There are no reliable statistics on drug abuse in Afghanistan because
the country was too poor and too deeply in turmoil to afford a
research and control program.

However, use of opium and hashish is widespread in some areas and
drugs are sold openly despite efforts by the new government to curb
the practice.

Bernard Frahi, the U.N. Drug Control Program's representative for
Pakistan and Afghanistan, said Karzai's government has banned poppy
growing and is trying to find farmers alternative crops.

A U.N. drug report released Wednesday said Afghanistan became the
world's leading opium producer during the 1990s, including the years
ruled by the same warlords who are again in power.

The two largest opium producing areas of eastern and southern
Afghanistan are under the control of the same men, Haji Abdul Qadir
and Gul Aga, who were sharply criticized for encouraging opium
production when they were in power prior to the Taliban. Qadir is also
one of four deputy presidents appointed by Karzai.

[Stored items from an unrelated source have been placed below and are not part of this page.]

According to ML-r2SCAN, the (101) surface of TaMnInSi2 (I4/mmm) has a work function of 4.44 eV.

At the ML-r2SCAN+rVV10 level, GeAsTe₂ (R3m) shows an average linear thermal expansivity at T = 300 K of 16.8 10⁻⁶/K.

According to ML-r2SCAN, the (110) surface of Ni5B (C2/m) has a work function of 4.64 eV.

At the ML-r2SCAN+rVV10 level, Cu₃Al₂Mg₃Li₁₀Se₁₄ (P1̄) shows an average LTC at 300 K excluding isotope scattering, from r2SCAN Boltzmann transport calculations of 1.71 W/(m K).

According to ML-r2SCAN, a dilute Zn impurity in alpha-aluminum has a solution energy relative to the elemental solute of 0.18 eV.

According to ML-r2SCAN, Mg4Ta3Au5 (P4/mmm) has a bulk modulus B of 120 GPa.

According to ML-r2SCAN+rVV10, Li₂HfCuTe₆ (I4₁/amd) has an estimated band gap of 0.00 eV.

According to ML-r2SCAN, AlRu₂C (R3̄m) has a shear modulus G of 115 GPa.

At the ML-r2SCAN level, amorphous iron-zirconium-boron alloy (75 at.% Fe, 9 at.% Zr and 16 at.% B) (remark: a learned potential made the glass) shows a ρ of 7.31 g/cm³.

At the ML-r2SCAN+D3 level, amorphous Ge20Si73S7 (remark: a learned potential made the glass) shows an estimated band gap excluding tail states of 1.63 eV.

At the ML-r2SCAN+rVV10 level, Na₇O₂Br₃ (I4/mmm) shows an effective mass of electrons of 0.36 mₑ.

According to ML-r2SCAN with hybrid band edges, the a-In₂O₃/InGaAs₂ insulator-semiconductor interface (remark: a learned potential made the glass; this method failed a lab check) has a conduction band offset (CBO, In₂O₃ minus InGaAs₂) of -0.59 eV.

At the ML-r2SCAN+rVV10 with HSE06 band edges level, TiO₂(101) [I4₁/amd] on Cs₂PtC₂(101̄0) shows a ΔEv (TiO₂ relative to Cs₂PtC₂) of -3.49 eV.

At the ML-r2SCAN with HSE06 band edges level, an oxygen interstitial (Oᵢ) in La₂BaO₄ (Fd3̄m) (at the chemical potential limit most favorable to the defect) (remark: further charges may be stable) shows a defect formation energy at mid-gap of 0.76 eV.

At the ML-r2SCAN with HSE06's shift level, a-Hf₂₁.₅Nb₁₀.₁O₆₈.₄ (remark: a learned potential made the glass; this method failed a lab check) shows an estimated band gap energy by the Tauc method of 4.34 eV.

At the ML-r2SCAN+rVV10 with HSE06 band edges level, the Hf(0001)–SiO₂(001) (α-cristobalite structure) interface shows an n-type Schottky barrier height of 2.70 eV.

Machine-learning estimates

With ML-r2SCAN on a learned potential's paths, we obtain for vacancy-mediated S self-diffusion in Ta16S31 (No. 160) (path: the easiest) an activation energy for migration of 1.69 eV.

Calculations on interstitial La diffusion in lanthanum sesquisulfide (No. 70) (ion charge: 3, path: the easiest) with ML-HSE06 on a learned potential's paths yield an activation energy for migration of 1.70 eV.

Surrogate-model predictions for known or invented materials (not calculations)

crystal, space group, system, functional, remark, result
monoclinic tin(II) fluoroborate, #12, native F interstitial (Fᵢ), ML-r2SCAN with HSE06 band edges, further charges may be stable, E(1+/0) - E_VBM 1.3 eV
monoclinic LiSbH₂Cl₈, #12, -, ML-r2SCAN+rVV10, -, electron effective mass 1.6 m0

But Frahi said the United Nations will encourage all governors to
tackle the problem and is supporting the interim administration's
order banning opium production and investing $2 million to establish
an anti-drug department in the Kabul police force.

In his speech at Kabul University, Karzai called for alternative crop
production.

"The drug traffickers are making money and giving our country a bad
name," Karzai said.

The economy has been crippled by decades of war that has destroyed
infrastructure, further hurting farmers planting low-profit crops.

Roads are strewn with rocks and boulders and gouged by rockets and
mortars. Canal systems are in shambles since the 1980s invasion of the
former Soviet Union. They were neglected after Islamic factions took
power in 1992 and started fighting among themselves until the Taliban
took power in 1996. The Taliban's hard-line rule and refusal to hand
over bin Laden and shut down suspected terrorist training camps
enraged the international community, which imposed sanctions.

Kabul University, once littered with land mines of feuding factions,
stands at the end of a wide boulevard flanked on either side by
rocket-ruined buildings. At the beginning of the Des Masang
neighborhood that leads to the university, giant white banners warned
that drugs would ruin Afghans, their country and their security.

Beneath the banners were the ruins of a bitter civil war that
flattened entire neighborhoods, killed 50,000 people and devastated
the economy.

"Had there been a profitable crop besides poppy, we would have not
cultivated poppy," said Jabbar Khan, 40, who harvested poppies this
year from a farm near the southern city of Kandahar. "Due to drought,
no other crop meets (family) expenses."